Daily Trust of Thursday, January 27, 2011 reported Nigeria’s high poverty level as gathered by governmental and non-governmental organizations in Nigeria. The report quoted that over 12 million youths as poor because they have no means of livelihood. It is dangerous to development.

The Punch of February 14, 2012 reported the National Bureau of Statistics to have said that 112.519 million Nigerians live in relative poverty conditions. This figure which was contained in the 2010 poverty profile report of the agency represented 69 per cent of the country’s total population.

Fears hovered that the figure might increase to 71.5 per cent in 2011as the 2010 figure showed data collected from 20 million households having an average of between four to six family members.
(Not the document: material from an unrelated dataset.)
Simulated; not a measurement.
{"formula": "Ti4IrIn", "space_group": "C2/m", "property": "Bader charges", "method": {"name": "r²SCAN, with Bader's analysis of the density", "program": "our DFT code", "known_error": "In our tests on over 100 crystals, our DFT code's and VASP's mean charges of an element differed by 0.01 e in the median, and by about 0.3 e at most, in perchlorates, where our DFT code's match a calculation with all the electrons."}, "notes": ["Sites are numbered by element in the order of the structure's list, and are given only where an element's atoms differ by 0.05 e or more.", "A Bader charge is not an oxidation state: in a salt it's usually smaller, and in an alloy it also counts how the atoms share the space.", "Our own script averages the atoms' charges, and gives any maximum of the density on a bond between two like atoms of a non-metal or metalloid to those atoms.", "Electrons between the atoms, as in an electride, count as an atom's unless the density has a maximum there.", "The values leave out spin–orbit coupling."], "values": {"mean_charges_e": {"Ti": 0.76, "Ir": -2.1, "In": -0.93}, "charges_of_unlike_sites_e": {"Ti1": 0.69, "Ti2": 0.82}, "mean_basin_volumes_Å3": {"Ti": 13.2, "Ir": 24.9, "In": 22.9}}, "structure": {"cell": {"a": 10.318, "b": 3.152, "c": 6.515, "beta": 108.24}, "sites": [["Ti", "4i", 0.3296, 0, 0.6826], ["Ti", "4i", 0.339, 0, 0.1487], ["Ir", "2a", 0, 0, 0], ["In", "2c", 0, 0, 0.5]], "relaxed_in": "r²SCAN", "starting_structure": "a calculated one from the Alexandria database"}, "ground_state": {"method": "r²SCAN", "program": "our DFT code", "energy_above_hull_meV_per_atom": 66, "magnetic_order": "none"}, "run_times": {"this_property": ["Our DFT code, r²SCAN single point with Bader charges (6 atoms, 972 k-points): 35 s on 4 vCPUs (AMD EPYC)."]}}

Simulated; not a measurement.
{"formula": "Nb2AlC", "space_group": "P6_3/mmc", "property": "sound speeds, the Debye temperature, and rough estimates of the thermal conductivity", "method": {"name": "Christoffel's equation for sound, starting from the crystal as relaxed in optB86b-vdW", "program": "VASP 6.6.1", "run_in": "optB86b-vdW", "by_quantity": ["Debye temperature, longitudinal speed of sound, transverse speed of sound: optB86b-vdW, from the elastic constants"], "in_general": "The elastic constants, from strained cells in the ground state's own method, give the speeds and the Debye temperature. Cahill's model gives the conductivity of a glass, and Slack's formula a rough one for the crystal, with no scattering calculated and the anharmonicity guessed from Poisson's ratio. In our test on 51 measured crystals, with r²SCAN's elastic constants, Slack's was typically off by a factor of 2.6, either way. The ground state's own program gives the stresses. Our own scripts fit the elastic constants to them, and apply the published formulas."}, "structure": {"cell": {"a": 3.105, "c": 13.903}, "sites": [["Nb", "4f", "1/3", "2/3", 0.5896], ["Al", "2c", "1/3", "2/3", 0.25], ["C", "2a", 0, 0, 0]], "relaxed_in": "optB86b-vdW", "starting_structure": "a calculated one from the Materials Project"}, "values": {"longitudinal_sound_speed_of_a_polycrystal_in_km/s": 7.24, "shear_sound_speed_of_a_polycrystal_in_km/s": 4.27, "Debye_mean_of_the_sound_speeds_in_km/s": 4.72, "highest_sound_speed_in_any_direction_in_km/s": 7.48, "lowest_sound_speed_in_any_direction_in_km/s": 3.81, "acoustic_impedance_of_a_polycrystal_in_MRayl": 46.6, "Debye_temperature_from_the_elastic_constants_in_K": 576, "least_lattice_thermal_conductivity_at_300_K_by_Cahill's_model_in_W/(m_K)": 1.2, "lattice_thermal_conductivity_at_300_K_by_Slack's_formula_in_W/(m_K)": null}, "notes_on_the_results": {"notes": ["Sound, from the elastic constants by VASP's optB86b-vdW: in a polycrystal 7.24 km/s lengthwise and 4.27 in shear, from a bulk modulus of 181 GPa, a shear modulus of 117 GPa and a density of 6.43 g/cm³. Its acoustic impedance is 46.6 MRayl.", "The three waves' speeds in km/s are 7.05, 4.71 and 4.16 along a; 6.83, 4.71 and 4.71 along c. Over all directions they range from 3.81 to 7.48.", "Debye temperature: 576 K, from a mean speed of 4.72 km/s, which is over the single crystal's directions and weights the slowest waves most.", "Cahill's model gives 1.20 W/(m K) at 300 K for the conductivity that its lattice would have as a glass, which is roughly the least that it could have.", "In optB86b-vdW it is a metal, whose electrons carry and scatter heat, so Slack's estimate is left out."]}, "run_times": {"this_calculation": ["The learned potential PET-OMat, finite-difference Hessian to precondition DFT's relaxation, 4 runs (8 atoms): 8 to 10 s each on 4 vCPUs (AMD EPYC), summing to 35 s.", "VASP, optB86b-vdW relaxation in a fixed cell for the elastic constants, 4 runs (8 atoms, 2,420 k-points): from 4.7 min (2 steps) to 16 min (3 steps) on 16 vCPUs, summing to 42 min.", "Together these used 11 vCPU-hours."]}}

According to the report, the North-West and North-East recorded the highest poverty rates in the country in 2010with 77.7 per cent and 76.3 per cent respectively. The South-West geo-political zone recorded the lowest at 59.1 per cent. Among the 36 states of the federation, the report stated that Sokoto had the highest poverty rate (86.4 per cent), while Niger had the lowest at (43.6, per cent). As at 2004, Jigawa State had the highest poverty rate (95 per cent), while Anambra, with a poverty rate of 22 per cent, was the least poverty-stricken state.

In 2004, Nigeria’s relative poverty measurement stood at 54.4 per cent but increased to 69 per cent or 112.518 million Nigerians in 2010. Therefore, using the absolute poverty measure, 54.7 per cent of Nigerians were living in poverty in 2004 but this increased to 60.9 per cent or 99.284 million Nigerians in 2010.
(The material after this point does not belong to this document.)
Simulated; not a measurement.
{"formula": "Y4Ni2In5", "space_group": "P2/m", "property": "orbital make-up of the electronic states", "method": {"name": "r²SCAN, with Löwdin's projections of the states", "program": "our DFT code", "known_error": "In our tests on 61 crystals, our DFT code and VASP agreed within 0.05 eV on a centre and 1 point on a share nine times in ten, but another choice of orbitals often changes a share by 10 to 60% of itself, and typically moves a centre by 0.1 eV, or by 0.3 for an early metal's d and 0.7 for a metal's p."}, "notes": ["Our DFT code projects the states on free atoms' orbitals, made orthogonal by Löwdin's method, and our own script averages over energy, so counts and shares are approximate.", "A shell's centre is the mean energy of the middle 80% of its filled states, over all its element's atoms, and its marks are the means around their 10% and 90% points. Its count includes its share of the bonds, so a formally empty shell has one too.", "Energies are from the Fermi level, and states are counted down to −12 eV, or −17 for Y 4d, In 5s and In 5p. A shell may have gaps between its marks, so its centre is a mean and needn't be a level. Weight in a distant band can pull a mark far out, and the centre too.", "Densities of states are of both spins, and are converged to about 5%, except beside narrow peaks and in dips. Those at the Fermi level are averaged over about 0.1 eV, so beside a steep edge they take in its tail.", "The rest of the states lies in shells that aren't named, such as most elements' outer s, or in no orbital, as between the atoms. Most metals' empty p shells aren't projected on, so their neighbours' counts and shares take in part of that weight.", "The d shell of Y is wide enough to take in part of the neighbours' states, so its weight in the filled states and at the Fermi level can be too high.", "These states are calculated without spin–orbit coupling, which would split In 5p."], "structure": {"cell": {"a": 7.602, "b": 3.587, "c": 9.447, "beta": 94.28}, "sites": [["Y", "2m", 0.2826, 0, 0.5589], ["Y", "2m", 0.3243, 0, 0.1516], ["Ni", "2n", 0.4326, 0.5, 0.369], ["In", "1b", 0, 0.5, 0], ["In", "2n", 0.0515, 0.5, 0.3251], ["In", "2n", 0.3303, 0.5, 0.8487]], "relaxed_in": "r²SCAN", "starting_structure": "a calculated one from the Alexandria database"}, "values": {"filled_shells": {"Y 4d": {"electrons_per_atom": 2.2, "centre_eV": -2.05, "lower_mark_eV": -5.1, "upper_mark_eV": -0.3}, "Ni 3d": {"electrons_per_atom": 8.9, "centre_eV": -1.87, "lower_mark_eV": -2.6, "upper_mark_eV": -1.1}, "In 5s": {"electrons_per_atom": 1.1, "centre_eV": -5.61, "lower_mark_eV": -7.8, "upper_mark_eV": -2.3}, "In 5p": {"electrons_per_atom": 2.1, "centre_eV": -2.35, "lower_mark_eV": -6.1, "upper_mark_eV": -0.4}}, "states_at_the_fermi_level_per_eV_per_atom": 0.6, "mean_states_per_eV_per_atom_in_ranges_from_the_fermi_level": {"−1.5 to 0 eV": 0.78, "−0.3 to 0 eV": 0.62, "0 to 0.3 eV": 0.55, "0 to 1.5 eV": 0.54}, "shares_at_the_fermi_level_percent": {"Y 4d": 48, "In 5p": 30, "Ni 3d": 9, "In 5s": 3, "the rest": 10}, "states_at_the_fermi_level_per_eV_per_atom_of_its_element": {"Y 4d": 0.79, "Ni 3d": 0.3, "In 5s": 0.036, "In 5p": 0.4}}, "ground_state": {"method": "r²SCAN", "program": "our DFT code", "energy_above_hull_meV_per_atom": 55, "magnetic_order": "none"}, "notes_on_the_results": {"notes": ["Within 1.5 eV of the Fermi level the density of states, per eV and atom and averaged over about 0.1 eV, is highest (1.38) at the lower end of that range. Within 1.5 eV of the Fermi level it is lowest (0.41) at the upper end of that range."]}, "run_times": {"this_property": ["Our DFT code, r²SCAN single point with density of states (11 atoms, 200 k-points, 1,134-point k-mesh for the density of states): 61 s on 16 vCPUs (AMD EPYC)."]}}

Also, Leadership Newspaper of 3rdMay, 2012 reported a federal minister of youth development, Mallam Bolaji Abdullahi, as declaring about 67million young Nigerians to be jobless, a figure out of which 80 per cent don’t possess a university degree. Bolaji, who addressed hundreds of youths at TY Danjuma Foundation’s ‘Career Day 2012: Developing capacity of youths to build successful careers and businesses’ in Benin City, Edo State capital attributed the high unemployment rate to years of failure at different levels, but explained that “lack of job is a consequence of lack of skills”.
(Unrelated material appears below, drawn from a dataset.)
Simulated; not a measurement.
{"formula": "BaLu2O4", "space_group": "Fd-3m", "property": "elastic stiffness", "method": {"name": "r²SCAN, from the stresses under strains of about 1% with the atoms relaxed, at 0 K", "program": "dft", "known_error": "In our tests of r²SCAN on semiconductors and insulators without moments, the bulk modulus was typically 6% from the measured one (167 crystals), and the shear modulus 4%, mostly too high (57)."}, "notes": ["The constants are the independent ones, in Voigt's notation.", "The first three moduli are a polycrystal's, as Hill's means of Reuss's and Voigt's bounds, and they give the sound speeds and the Debye temperature. The hydrostatic bulk modulus is a single crystal's, in the limit of zero pressure. The minimum conductivity is Cahill's estimate of what vibrations alone would carry in the same solid fully disordered, at high temperature, and isn't the crystal's.", "An elastically stable crystal can still have unstable vibrations.", "The remaining notes are on the crystal's structure and ground state.", "The gap in r²SCAN is typically 20 to 30% too narrow, by our tests."], "caution": "The crystal's structure or ground state is in some doubt; see the notes after the results.", "values": {"bulk_modulus_GPa": 120, "shear_modulus_GPa": 34.6, "young_modulus_GPa": 94.7, "poisson_ratio": 0.37, "elastically_stable": true, "elastic_constants_GPa": {"C11": 146, "C12": 107, "C44": 50.8}, "density_g_per_cm3": 7.81, "hydrostatic_bulk_modulus_GPa": 120, "bulk_modulus_bounds_GPa": [120, 120], "shear_modulus_bounds_GPa": [30.9, 38.3], "universal_anisotropy_index": 1.2, "bulk_over_shear_modulus": 3.46, "young_moduli_along_x_y_z_GPa": [55.5, 55.5, 55.5], "linear_compressibilities_along_x_y_z_per_TPa": [2.78, 2.78, 2.78], "longitudinal_sound_speed_km_per_s": 4.61, "transverse_sound_speed_km_per_s": 2.11, "mean_sound_speed_km_per_s": 2.37, "debye_temperature_K": 276, "minimum_lattice_thermal_conductivity_W_per_m_K": 0.75}, "structure": {"origin_choice": 2, "cell": {"a": 9.787}, "sites": [["Ba", "8a", 0.125, 0.125, 0.125], ["Lu", "16d", 0.5, 0.5, 0.5], ["O", "32e", 0.2714, 0.2714, 0.2714]], "relaxed_in": "r²SCAN", "starting_structure": "a calculated one from the Open Quantum Materials Database"}, "ground_state": {"method": "r²SCAN", "program": "dft", "energy_above_hull_meV_per_atom": 45, "magnetic_order": "none"}, "notes_on_the_results": {"notes": ["The remaining notes are on the crystal's structure and ground state.", "Another structure of this formula, one from the Materials Project in space group Pnma, lies 45 meV per atom below the crystal."]}, "run_times": {"this_property": ["r²SCAN relaxation in a fixed cell for the elastic constants, 2 runs (14 atoms, 5×5×5 k-mesh, 4 steps): 13 s each on 16 vCPUs (AMD EPYC).", "r²SCAN relaxation in a fixed cell for the elastic constants (14 atoms, 5×5×5 k-mesh, 1 step): 11 s on 4 vCPUs (AMD EPYC).", "Together these used 7.7 vCPU-minutes."]}}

At the Annual Microfinance Conference and Entrepreneurship Awards held in January 2011 in Abuja, the Central Bank Governor, Sanusi Lamido Sanusi, stated that 70 percent (105 million out of which were over 12 million unemployed youths, mostly educated and potentially productive) of Nigerians were living below the poverty line, up from 54 percent a year or two ago. Sanusi said such high incidence of poverty threatened national economic growth and development.

When will poverty be reduced to the barest amidst the vast natural wealth for Nigerians? Programmes upon programmes are mapped out to tackle this colossal setback to peace, unity and development of Nigeria. When will the correct programme take effect?